The USS Stockham (DD-683) was commissioned by the U.S. Navy for nearly a decade and a half in the mid-20th century, but remained on the Navy list for over three decades. She was named for Captain Fred William Stockham who served with the United States Marine Corps in World War I. Stockham was designated as a member of the Fletcher class of destroyers.
Stockham was laid down at San Francisco, California by the Bethlehem Steel Corporation in December 1942, launched in June 1943, and commissioned in February 1944 with Commander E. P. Holmes in command. Carrying a crew of 273, Stockham was 376 feet, five inches long and armed with ten 21-inch torpedo tubes, five 5-inch anti-aircraft guns, four 20-millimeter anti-aircraft guns, and four 1.1 inch anti-aircraft guns.

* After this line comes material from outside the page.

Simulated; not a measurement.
{"formula": "Sr2Cu5Si3", "space_group": "Ibam", "property": "relaxed structure and formation energy", "method": {"name": "r²SCAN", "program": "dft", "known_error": "On alloys and other crystals with few anions or none in our tests, it missed measured formation enthalpies by 0.05 eV per atom and volumes by 1.5% on average. Its competing phases and elements may have used any of our builds. Put on one zero, their energies agreed within 0.13 meV per atom in nine of ten, but about one magnetic run in fifty ended in another state."}, "notes": ["A learned potential took the relaxation's first steps, and DFT finished it. No distortion of lower symmetry was looked for, except any that an order of spins or orbitals brings, so the crystal may be unstable against one.", "The hull is built from a list of measured and predicted phases of these elements, in the same method. Most of those were relaxed by a learned potential and then loosely by DFT, which in a few left the potential's cell as it was.", "In our tests the cohesive energies of 22 transition metals missed by 0.4 eV per atom on average, and a compound carries its elements' errors in proportion.", "The states at the Fermi level are averaged over about 0.1 eV.", "A label such as Cu1 counts that element's sites, in the structure's order.", "The formation energy is relative to fcc Sr (ferromagnetic in r²SCAN, unlike the real metal; the moments lower that metal by about 8 meV per Sr atom), fcc Cu and diamond Si.", "Our list of phases has no other structure of this formula, so none was compared."], "structure": {"cell": {"a": 9.895, "b": 11.68, "c": 5.982}, "sites": [["Sr", "8j", 0.2453, 0.1255, 0], ["Cu", "4a", 0, 0, 0.25], ["Cu", "8g", 0, 0.2499, 0.25], ["Cu", "8j", 0.1316, 0.385, 0], ["Si", "4b", 0.5, 0, 0.25], ["Si", "8j", 0.1217, 0.8724, 0]], "relaxed_in": "r²SCAN", "before_relaxation": {"source": "a calculated one from the Alexandria database", "space_group": "Ibam", "cell": {"a": 9.958, "b": 11.764, "c": 6.034}, "sites": [["Sr", "8j", 0.2464, 0.1258, 0], ["Cu", "4a", 0, 0, 0.25], ["Cu", "8g", 0, 0.2484, 0.25], ["Cu", "8j", 0.1317, 0.3852, 0], ["Si", "4b", 0.5, 0, 0.25], ["Si", "8j", 0.1227, 0.8731, 0]]}}, "values": {"formation_energy_eV_per_atom": -0.256, "energy_above_hull_meV_per_atom": 74, "cohesive_energy_eV_per_atom": 3.96, "band_gap_eV": 0.0, "states_at_fermi_level_per_eV_per_atom": 0.36, "unenhanced_sommerfeld_coefficient_mJ_per_K2_per_mol_of_atoms": 0.86, "density_g_per_cm3": 5.55, "volume_Å3_per_atom": 17.28, "magnetic_order": "none", "dimensions_of_bonding": 3, "is_polar": false, "nearest_neighbours_Å": {"Cu–Si": 2.39, "Sr–Cu": 3.06}, "neighbours": {"Sr": "10 Cu at 3.06 to 3.27 Å and 6 Si at 3.17 to 3.28 Å [1 more Si at 3.63 Å]", "Cu1": "4 Si at 2.43 Å, 4 Cu (2 at 2.92 and 2 at 2.99 Å) and 4 Sr at 3.21 Å", "Cu2": "3 Si (2 at 2.39 and 1 at 2.92 Å), 5 Cu (2 at 2.53, 1 at 2.92 and 2 at 2.99 Å) and 4 Sr (2 at 3.20 and 2 at 3.27 Å)", "Cu3": "3 Si (2 at 2.40 and 1 at 2.45 Å), 2 Cu at 2.53 Å and 4 Sr (1 at 3.06 and 3 at 3.23 Å)", "Si1": "6 Cu (4 at 2.40 and 2 at 2.92 Å), 2 Si at 2.99 Å and 4 Sr at 3.28 Å [distorted cuboctahedron]", "Si2": "5 Cu (2 at 2.39, 2 at 2.43 and 1 at 2.45 Å) and 4 Sr (1 at 3.17, 1 at 3.20 and 2 at 3.23 Å) [1 more Sr at 3.63 Å]"}, "lowest_mixture_of_other_formulas": [{"formula": "Sr2CuSi3", "space_group": "Fmmm", "share_of_atoms": 0.6, "formation_energy_eV_per_atom": -0.549, "structure_is_from": "OQMD"}, {"formula": "Cu", "share_of_atoms": 0.4}], "energy_above_that_mixture_meV_per_atom": 74}, "notes_on_the_results": {"notes": ["The relaxed crystal is itself among the listed phases, one from Alexandria.", "No lower state came from starting with parallel spins."]}, "run_times": {"relaxation_and_ground_state": ["The learned potential PET-MAD, first guess at the structure, which DFT may not use (20 atoms): 11 s on 4 vCPUs (Intel Xeon).", "r²SCAN single point, 2 runs (20 atoms): 30 s (96 k-points, light settings) and 43 s (32 k-points, spin-polarised) on 4 vCPUs (Intel Xeon).", "r²SCAN single point, 3 runs (20 atoms): from 15 s (96 k-points, spin-polarised, light settings) to 25 s (288 k-points) on 16 vCPUs (Intel Xeon), summing to 58 s.", "r²SCAN relaxation, 2 runs (20 atoms): 31 s (144 k-points, 5 steps) and 49 s (288 k-points, 4 steps) on 16 vCPUs (Intel Xeon).", "r²SCAN single point with band energies (20 atoms, 144 k-points, bands at 137 k-points): 43 s on 16 vCPUs (Intel Xeon).", "Together these used 54 vCPU-minutes."]}}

Stockham reported for duty at Pearl Harbor in April, and was deployed to the Marshall Islands in late May 1944. In June, Stockham participated in pre-invasion bombardments at Saipan and then sailed for the Mariana Islands to take part in the Battle of the Philippine Sea, where she engaged in combat with Japanese airplanes. The destroyer then operated during the Saipan and Tinian occupations in the summer and then patrolled off Guam to defend the invasion fleet.
Stockham protected aircraft carriers and troops at Leyte Gulf in October, particularly during the Cape Engano phase. She alternated between combat in the Philippines and provisioning and upkeep at Ulithi, and served with the carriers when strikes on Japan began in January 1945. During the invasion of Okinawa in April, Stockham helped defend the fleet against kamikazes and helped escort damaged ships like Pittsburgh out of the battle zone.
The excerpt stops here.